WHAT YOU WILL DO:
Find each line in the records below that contains the word "VASP", and copy it out.

*** ENTRIES PROVIDED ***

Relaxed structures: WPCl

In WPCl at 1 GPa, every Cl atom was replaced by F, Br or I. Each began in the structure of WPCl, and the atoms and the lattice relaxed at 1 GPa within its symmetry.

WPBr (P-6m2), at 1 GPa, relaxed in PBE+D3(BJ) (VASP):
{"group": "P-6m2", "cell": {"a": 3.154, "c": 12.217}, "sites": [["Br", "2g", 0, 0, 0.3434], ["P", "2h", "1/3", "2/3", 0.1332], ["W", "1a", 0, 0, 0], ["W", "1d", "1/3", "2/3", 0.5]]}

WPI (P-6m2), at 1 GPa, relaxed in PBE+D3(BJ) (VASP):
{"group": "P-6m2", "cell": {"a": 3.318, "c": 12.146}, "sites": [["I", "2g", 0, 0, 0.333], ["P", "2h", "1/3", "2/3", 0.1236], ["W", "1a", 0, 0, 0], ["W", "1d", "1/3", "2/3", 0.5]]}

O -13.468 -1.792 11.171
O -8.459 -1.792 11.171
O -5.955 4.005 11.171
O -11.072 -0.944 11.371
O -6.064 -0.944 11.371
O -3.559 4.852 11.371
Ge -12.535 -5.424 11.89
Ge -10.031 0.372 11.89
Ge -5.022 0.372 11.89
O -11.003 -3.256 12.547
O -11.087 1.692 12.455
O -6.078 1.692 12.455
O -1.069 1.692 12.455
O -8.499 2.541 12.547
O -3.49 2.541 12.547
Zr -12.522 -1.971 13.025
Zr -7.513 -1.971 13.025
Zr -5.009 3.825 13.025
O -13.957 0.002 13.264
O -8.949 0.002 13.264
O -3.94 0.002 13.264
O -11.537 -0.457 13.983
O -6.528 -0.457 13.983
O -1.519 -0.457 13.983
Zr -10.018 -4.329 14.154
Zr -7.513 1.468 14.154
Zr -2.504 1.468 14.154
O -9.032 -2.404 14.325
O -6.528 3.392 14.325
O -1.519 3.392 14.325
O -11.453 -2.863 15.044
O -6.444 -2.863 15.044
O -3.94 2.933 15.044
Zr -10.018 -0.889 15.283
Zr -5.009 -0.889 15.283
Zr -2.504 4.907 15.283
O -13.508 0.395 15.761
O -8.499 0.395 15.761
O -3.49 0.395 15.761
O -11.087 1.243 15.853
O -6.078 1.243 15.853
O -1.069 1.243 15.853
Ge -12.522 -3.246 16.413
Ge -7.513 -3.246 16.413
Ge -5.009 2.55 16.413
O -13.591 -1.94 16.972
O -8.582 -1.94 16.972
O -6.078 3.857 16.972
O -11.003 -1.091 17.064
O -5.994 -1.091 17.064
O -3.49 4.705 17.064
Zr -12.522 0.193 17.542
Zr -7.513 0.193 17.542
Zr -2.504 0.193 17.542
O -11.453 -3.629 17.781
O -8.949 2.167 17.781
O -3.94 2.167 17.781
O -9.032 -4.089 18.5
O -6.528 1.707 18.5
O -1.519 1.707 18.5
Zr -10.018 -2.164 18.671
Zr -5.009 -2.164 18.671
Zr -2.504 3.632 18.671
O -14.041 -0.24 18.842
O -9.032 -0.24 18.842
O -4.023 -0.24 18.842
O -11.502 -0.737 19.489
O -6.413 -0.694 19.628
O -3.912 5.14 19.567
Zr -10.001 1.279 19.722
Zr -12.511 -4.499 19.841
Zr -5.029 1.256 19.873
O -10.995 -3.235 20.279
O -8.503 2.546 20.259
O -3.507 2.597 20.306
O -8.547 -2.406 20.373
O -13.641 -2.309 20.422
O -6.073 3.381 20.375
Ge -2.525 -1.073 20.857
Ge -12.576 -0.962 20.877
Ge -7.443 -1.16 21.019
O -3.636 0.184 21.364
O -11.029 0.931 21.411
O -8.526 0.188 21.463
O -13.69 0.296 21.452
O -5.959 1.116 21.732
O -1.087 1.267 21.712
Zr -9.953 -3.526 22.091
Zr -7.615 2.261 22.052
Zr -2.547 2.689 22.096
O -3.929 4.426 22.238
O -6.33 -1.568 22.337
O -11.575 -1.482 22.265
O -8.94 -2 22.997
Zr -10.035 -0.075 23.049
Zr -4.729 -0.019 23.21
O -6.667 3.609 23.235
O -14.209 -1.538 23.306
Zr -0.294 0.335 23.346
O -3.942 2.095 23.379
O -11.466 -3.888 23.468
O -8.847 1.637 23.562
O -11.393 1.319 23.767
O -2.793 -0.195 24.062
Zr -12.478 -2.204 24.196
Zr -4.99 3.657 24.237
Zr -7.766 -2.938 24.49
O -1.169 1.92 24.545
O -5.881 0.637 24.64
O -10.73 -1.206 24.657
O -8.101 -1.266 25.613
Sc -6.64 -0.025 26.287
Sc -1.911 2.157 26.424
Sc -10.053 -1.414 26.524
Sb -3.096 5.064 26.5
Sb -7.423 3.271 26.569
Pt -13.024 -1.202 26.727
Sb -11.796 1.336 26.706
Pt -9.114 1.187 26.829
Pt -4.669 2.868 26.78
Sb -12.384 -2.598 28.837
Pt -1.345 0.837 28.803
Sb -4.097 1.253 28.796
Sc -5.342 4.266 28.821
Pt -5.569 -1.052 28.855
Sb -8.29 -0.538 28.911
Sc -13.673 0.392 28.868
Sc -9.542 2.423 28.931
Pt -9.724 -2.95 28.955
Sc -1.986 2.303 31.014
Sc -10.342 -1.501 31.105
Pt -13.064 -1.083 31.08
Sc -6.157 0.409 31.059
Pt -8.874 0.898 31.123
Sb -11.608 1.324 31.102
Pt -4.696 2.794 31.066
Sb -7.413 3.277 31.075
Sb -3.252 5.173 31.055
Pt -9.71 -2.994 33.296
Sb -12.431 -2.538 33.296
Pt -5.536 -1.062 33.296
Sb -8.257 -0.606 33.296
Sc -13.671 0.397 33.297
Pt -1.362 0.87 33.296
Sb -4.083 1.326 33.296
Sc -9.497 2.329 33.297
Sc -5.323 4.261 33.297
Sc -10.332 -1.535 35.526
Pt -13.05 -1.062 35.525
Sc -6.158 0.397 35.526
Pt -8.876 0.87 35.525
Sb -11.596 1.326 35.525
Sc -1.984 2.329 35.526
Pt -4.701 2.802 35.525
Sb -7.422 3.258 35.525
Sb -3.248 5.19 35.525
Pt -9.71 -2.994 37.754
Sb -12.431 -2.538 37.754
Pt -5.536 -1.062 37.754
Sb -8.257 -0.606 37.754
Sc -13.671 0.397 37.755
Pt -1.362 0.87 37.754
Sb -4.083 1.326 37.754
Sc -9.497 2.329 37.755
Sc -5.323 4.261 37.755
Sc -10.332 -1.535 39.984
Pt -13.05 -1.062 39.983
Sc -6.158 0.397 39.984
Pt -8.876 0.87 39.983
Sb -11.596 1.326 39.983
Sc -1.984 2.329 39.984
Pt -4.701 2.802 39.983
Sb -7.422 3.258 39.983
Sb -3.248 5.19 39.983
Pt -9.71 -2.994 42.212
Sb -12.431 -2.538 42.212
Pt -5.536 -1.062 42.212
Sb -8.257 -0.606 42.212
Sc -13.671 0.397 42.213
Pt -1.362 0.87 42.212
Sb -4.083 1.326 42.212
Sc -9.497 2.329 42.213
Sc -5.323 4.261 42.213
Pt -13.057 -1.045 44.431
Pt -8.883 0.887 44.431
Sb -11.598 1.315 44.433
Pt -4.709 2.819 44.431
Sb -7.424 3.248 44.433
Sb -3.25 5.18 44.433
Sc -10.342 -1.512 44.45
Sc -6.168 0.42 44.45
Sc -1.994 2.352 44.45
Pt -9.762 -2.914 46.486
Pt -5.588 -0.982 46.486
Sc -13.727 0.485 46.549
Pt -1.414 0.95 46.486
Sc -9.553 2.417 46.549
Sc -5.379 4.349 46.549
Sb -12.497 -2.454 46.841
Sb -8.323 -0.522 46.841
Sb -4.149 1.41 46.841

*** End of ENTRIES PROVIDED ***

SOLUTION FOR THIS PROBLEM:
WPBr (P-6m2), at 1 GPa, relaxed in PBE+D3(BJ) (VASP):
WPI (P-6m2), at 1 GPa, relaxed in PBE+D3(BJ) (VASP):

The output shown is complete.